Banks made sense when people needed to protect their checks and currency from thieves. By depositing them in banks, people got physical protection of their money. But they paid a hefty price. That's because the banks took most of the cash -- keeping a sliver on hand -- and used the rest to make money for themselves by lending it out to other people. In exchange, the depositors got a small interest payment -- but one that was far lower than the profit that banks made on the loan.
But giving away profit to banks is not the only cost society incurs for letting them operate. We also pay for their mistakes. In less extreme credit contractions, we pay through declining value in our retirement accounts to the extent that bank shares lose altitude as their credit losses mount.
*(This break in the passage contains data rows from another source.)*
Calculated properties

Formula; Space group; Case; Method; Remark; Result
Zn5AuPd4; No. 123; neutral V_Zn (site 2 of 3), 40-atom cell; r2SCAN+rVV10; -; average DOS within approximately ±0.4 eV of the Fermi level 0.247 states/eV per atom
AgCa2Si3; No. 69; -; LAK; -; average DOS within approximately ±0.4 eV of the Fermi level 0.162 states/eV per atom
Mo3Ta; No. 123; neutral Ta_Mo (site 2 of 4), 32-atom cell; r²SCAN; -; average DOS within approximately ±0.4 eV of the Fermi level 0.478 states/eV per atom
Al3Zn4MgCa2; No. 21; Ni_Al (5-fold site), 1 in 9; r²SCAN; -; average DOS within approximately ±0.4 eV of the Fermi level 0.460 states/eV per atom
NiTaP; No. 62; neutral B_i, 24-atom cell; SOGGA; -; average DOS within approximately ±0.4 eV of the Fermi level 0.381 states/eV per atom
Ba2Au3Ge; Pmm2; Pd substituting for Au (next to 3 Au), 16.7% Pd; WC; -; average DOS within approximately ±0.4 eV of the Fermi level 0.522 states/eV per atom
Nb4TaCN4; No. 107; -; HSE; doubtful: the average over energy may be far from the value at the Fermi level itself, and can even change the other way; average DOS within approximately ±0.4 eV of the Fermi level 0.305 states/eV per atom
WCr2; Fd-3m; Ni substituting for Cr, 1 in 16; HSE; -; average DOS within approximately ±0.4 eV of the Fermi level 0.738 states/eV per atom
Ni3O8; No. 148; S_O (4-fold site), 1 in 24; r²SCAN; not the ground state; "average DOS within approximately ±0.4 eV of the Fermi level 0.281 states/eV per atom; spin polarization P close to the Fermi level 88.02 %; total spin magnetic moment of the cell 12 μB; largest on-site spin moment 1.396 μB"
Bi2ScBa3O9; No. 164; neutral V_Ba (site 2 of 2), 30-atom cell; optB88-vdW; -; average DOS within approximately ±0.4 eV of the Fermi level 0.164 states/eV per atom
HfZrC; P3m1; neutral Hf vacancy, 27-atom cell; HSE; -; average DOS within approximately ±0.4 eV of the Fermi level 0.500 states/eV per atom
Hf2Zr2CN3; R-3m; neutral N-on-C antisite, 32-atom cell; r²SCAN; -; average DOS within approximately ±0.4 eV of the Fermi level 0.284 states/eV per atom
RhSi2; No. 12; Au_Rh (site 2 of 2), 1 in 12; GGA-PBEsol; -; average DOS within approximately ±0.4 eV of the Fermi level 0.237 states/eV per atom
LaZn2GaGe; P4/nmm; neutral Ge-on-Ga antisite, 40-atom cell; BLYP; -; average DOS within approximately ±0.4 eV of the Fermi level 0.282 states/eV per atom
Ta2W3Mo3; Pmm2; Nb substituting for Mo (next to 4 Mo, 2 Ta and 2 W), 1 in 12; HSE; -; average DOS within approximately ±0.4 eV of the Fermi level 0.384 states/eV per atom
Ta2SnTe6; C2/m; -; r2SCAN+rVV10; -; "average DOS within approximately ±0.4 eV of the Fermi level 0.453 states/eV per atom; Voigt–Reuss–Hill shear modulus 19.08 GPa; E_Hill 47.38 GPa; isotropic Poisson ratio (VRH) 0.241"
At the rev-vdW-DF2 level, a 2D form of In₃Se₄ shows a work function φ of 5.3 eV.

When CoAu5 (Cmmm) is calculated with BLYP (remark: not the ground state), the net magnetic moment μ is 0.30 Bohr magnetons per atom.

When CsErS2 (R-3m) is calculated with PBEsol+SOC, the net magnetic moment μ is 0.72 Bohr magnetons per atom.

When Pd4Ni (C2/m) is calculated with HSE06 (remark: doubtful), the net magnetic moment μ is 0.51 Bohr magnetons per atom.

When Ca4CoCuAg2N2 (I4/mmm) (on the lattice of Sr4CoCuAg2N2) is calculated with LDA, the net magnetic moment μ is 0.07 Bohr magnetons per atom.

We ran MS-PBEl on FrRuCl6 (R-3) (remark: not the ground state) and found that its net magnetic moment μ is 0.38 Bohr magnetons per atom.

We ran r2SCAN-L on CaMg2VO4 (Cmmm) (remark: not the ground state) and found that its net magnetic moment μ is 0.38 Bohr magnetons per atom.

When NbNi2 (P6/mmm) (on the lattice of MoNi2) is calculated with r2SCAN, the net magnetic moment μ is 0.00 Bohr magnetons per atom.

When BaCu3O4 (Cmmm) is calculated with PBEsol+SOC, the net magnetic moment μ is 0.06 Bohr magnetons per atom.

{"formula": "α-Al2O3", "sg": "R-3c", "case": "S on O's site", "xc": "r2SCAN with HSE06 band edges", "remark": "further charges may be stable", "no-phonon line energy for electron trapping by the defect in charge state +1 [eV]": 6.09, "Franck–Condon shift for electron capture at charge +1 [eV]": 1.13, "average vibrational quantum for electron capture by a centre of charge +1 [meV]": 81, "lower bound to the Huang-Rhys S factor for electron capture at a centre in charge state +1": 14.1, "classical nonradiative multiphonon (NMP) barrier for electron capture in charge state +1 [eV]": 5.42, "PL peak position for radiative electron capture by the +1 charge state [eV]": 4.96}
{"formula": "zinc-blende InP", "sg": "F-43m", "case": "cadmium at the indium position adjacent to a phosphorus vacancy defect (Cd_In–Vac_P)", "xc": "HSE06", "E_bind for Fermi energy at the valence band edge (positive if bound) [eV]": 1.26, "E_bind for Fermi energy at mid-gap (positive if bound) [eV]": 0.79, "E_bind for Fermi energy at the conduction band edge (positive if bound) [eV]": 0.25, "E_bind for neutral defects (positive if bound) [eV]": 2.00}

And now, thanks to the current financial crisis, we pay by using what could amount to $2 trillion to keep the financial system afloat. And that's all because we allow banks to operate recklessly -- keeping the profits they earn in good times for their employees and shareholders and, when they collapse, outsourcing their losses to taxpayers.
What if, instead of using banks to safeguard our deposits, we let each person keep their money in electronic form? Companies might spring up to keep track of the inflows and outflows from each person's account -- these companies might merge the functions that banks currently perform in keeping track of accounts with that of credit agencies who rate the credit of people and companies.
People would use a smart card or their cell phones to spend money and companies and individuals could electronically deposit funds to the database. A government agency could monitor these companies to assure the accuracy and timeliness of their work. People could then make their own decisions about how to invest their money rather than letting bankers decide who to lend it to.
If banks wanted to continue to operate, they could get their money from other sources -- such as the bond market, the stock market, or institutional investors. But if they failed, they would not threaten the deposits of consumers and businesses as they do now. Ultimately surviving banks would be the ones that made money for their institutional investors.
But their operations would be less central to the functioning of the global economy because they would not be using consumer deposits to fund their risky bets. And thus we would not be at their mercy for our survival as we are now.